Patterns of Global Terrorism 1997 - Pakistan

In November four US employees of Union Texas Petroleum and their Pakistani driver were murdered in Karachi when the vehicle in which they were traveling was attacked 1 mile from the US Consulate in Karachi. Shortly after the incident, two separate claims of responsibility for the killings were made: the Aimal Khufia Action Committee – a previously unknown group – and the Islami Inqilabi Mahaz, a Lahore-based group of Afghan veterans. Both groups cited as the motive for the attack the conviction of Mir Aimal Kansi, a Pakistani national who was tried in the United States in November for the murder of two CIA employees and the wounding of three others outside CIA Headquarters in 1993. Kansi was found guilty and sentenced to death.

Deadly incidents of sectarian violence, particularly in Punjab Province, surged in 1997. According to press reports, 200 people died during the year. In addition, five Iranian Air Force technicians were killed in September in Rawalpindi. Lashkar i-Jhangvi, a violent offshoot of the anti-Shiite Sunni group Sipah i Shahaba Pakistan, claimed responsibility. The Iranian Government-controlled press holds Pakistan responsible for failing to stop the attack and accused the United States of conspiring in the murders.

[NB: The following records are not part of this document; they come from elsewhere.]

Simulation summary

Within vdW-DF-cx, YAuGe in P63mc is found to have a lattice constant a of 4.422 Å and a lattice constant c of 7.228 Å. Measurements on YAuGe (P63mc) find a = 4.406, c = 7.301 Å (single crystal, 295 K, single-crystal X-ray diffraction).

Within revTPSS, Mo2BC in Cmcm, No. 63 is found to have an elastic constant C33 of 588 GPa, an elastic constant C44 of 184 GPa and an elastic constant C66 of 189 GPa.

Within DFT-PBEsol, Na3Sn2ClF6 in R-3c, No. 167 is found to have a lattice constant a of 5.725 Å and a lattice constant c of 43.013 Å. As measured, it has a = 5.741, c = 43.503 Å (296 K, X-ray diffraction).

Within BLYP, NaNO2 in Imm2, No. 44 is found to have a bulk modulus of 23 GPa. Experimentally, it has a bulk modulus of 21.9 GPa (single crystal, diamond-anvil single-crystal XRD).

Within RPBE, Fe2B2O5 in P-1, No. 2 (remark: in its own antiferromagnetic order) is found to have a net moment of 0.00 μB per atom.

LiNiPO4 in Pnma was studied in vdW-DF2 (remark: in its own antiferromagnetic order), where its net moment equals 0.00 μB per atom.

Cs2CuNbSe4 in Fddd was studied in vdW-DF-cx, where its calculated least direct gap equals 2.03 eV.

Within HSE06, corrected for spin-orbit coupling, ThOTe in P4/nmm, No. 129 (remark: it relaxed far from the starting structure) is found to have a calculated least direct gap of 1.05 eV. As measured, it has an optical gap of 1.45 eV (at an unstated temperature, by optical absorption, on a single crystal).

wittichenite (BiCu3S3) was studied in revPBE, where its lattice constant a equals 6.811 Å, its lattice constant b equals 8.229 Å and its lattice constant c equals 10.459 Å. In experiments on BiCu3S3 (P212121), a = 6.706 Å (300 K, powder XRD, on the paper's own axes).

Within PBE+D3, monoclinic As2Te3 is found to have a calculated least direct gap of 0.42 eV. Measurements on As2Te3 (C2/m) find a band gap of 1.0 eV (monoclinic, 0 K).

Within HSE06+D3, orthorhombic SiSe2 in Ibam is found to have a lattice constant a of 5.712 Å, a lattice constant b of 9.527 Å and a lattice constant c of 5.791 Å. Experimentally, SiSe2 (Ibam) has a = 6.003 Å (quoted from Pearson's Handbook, on the paper's own axes).

γ′-Ni3Al in Pm-3m was studied in DFT-r2SCAN, where its isotropic shear modulus equals 102 GPa, its isotropic Young's modulus equals 261 GPa, its isotropic Poisson's ratio equals 0.285, its elastic constant C11 equals 276 GPa, its elastic constant C12 equals 166 GPa and its elastic constant C13 equals 166 GPa. Experimentally, it has a shear modulus of 77.8 GPa (L1_2), a Young's modulus of 201 GPa (γ', polycrystalline average), a Poisson's ratio of 0.305 (cubic L12, ceramic, 300 K), a C11 of 223 GPa (single crystal, 300 K) and a C12 of 148 GPa (L1_2, single crystal, 298 K).

Within r2SCAN+rVV10, cubic LuH2 is found to have a longitudinal speed of sound of 4.47 km/s, a transverse speed of sound of 2.67 km/s and a Debye temperature of 402 K. When LuH2 (Fm-3m) is measured, the Debye temperature is 361 K.

Within B3LYP, scheelite SrWO4 in I41/a, No. 88 (remark: the highest polar mode's) is found to have a TO phonon at Γ of 801 cm⁻¹.

cubic UO2 was studied in BEEF-vdW, where its lattice constant a equals 5.457 Å. In experiments on it, a = 5.469 Å (fluorite type).

CsGdCdSe3 in Cmcm was studied in vdW-DF-cx, where its lattice constant a equals 4.263 Å, its lattice constant b equals 15.757 Å and its lattice constant c equals 11.069 Å. In the lab, it shows a = 4.278, b = 15.832, c = 11.155 Å (153 K, diffraction, on the paper's own axes).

The United States designated the HUA a foreign terrorist organization in October. This group is responsible for the still unresolved July 1995 kidnapping of six Westerners in Kashmir; one of the six, a US citizen, managed to escape, but a Norwegian hostage was killed in August 1995.

Ramzi Ahmed Yousef, who was extradited from Pakistan to the United States in 1995, was convicted in New York in November for his role in the 1993 World Trade Center bombing in New York City.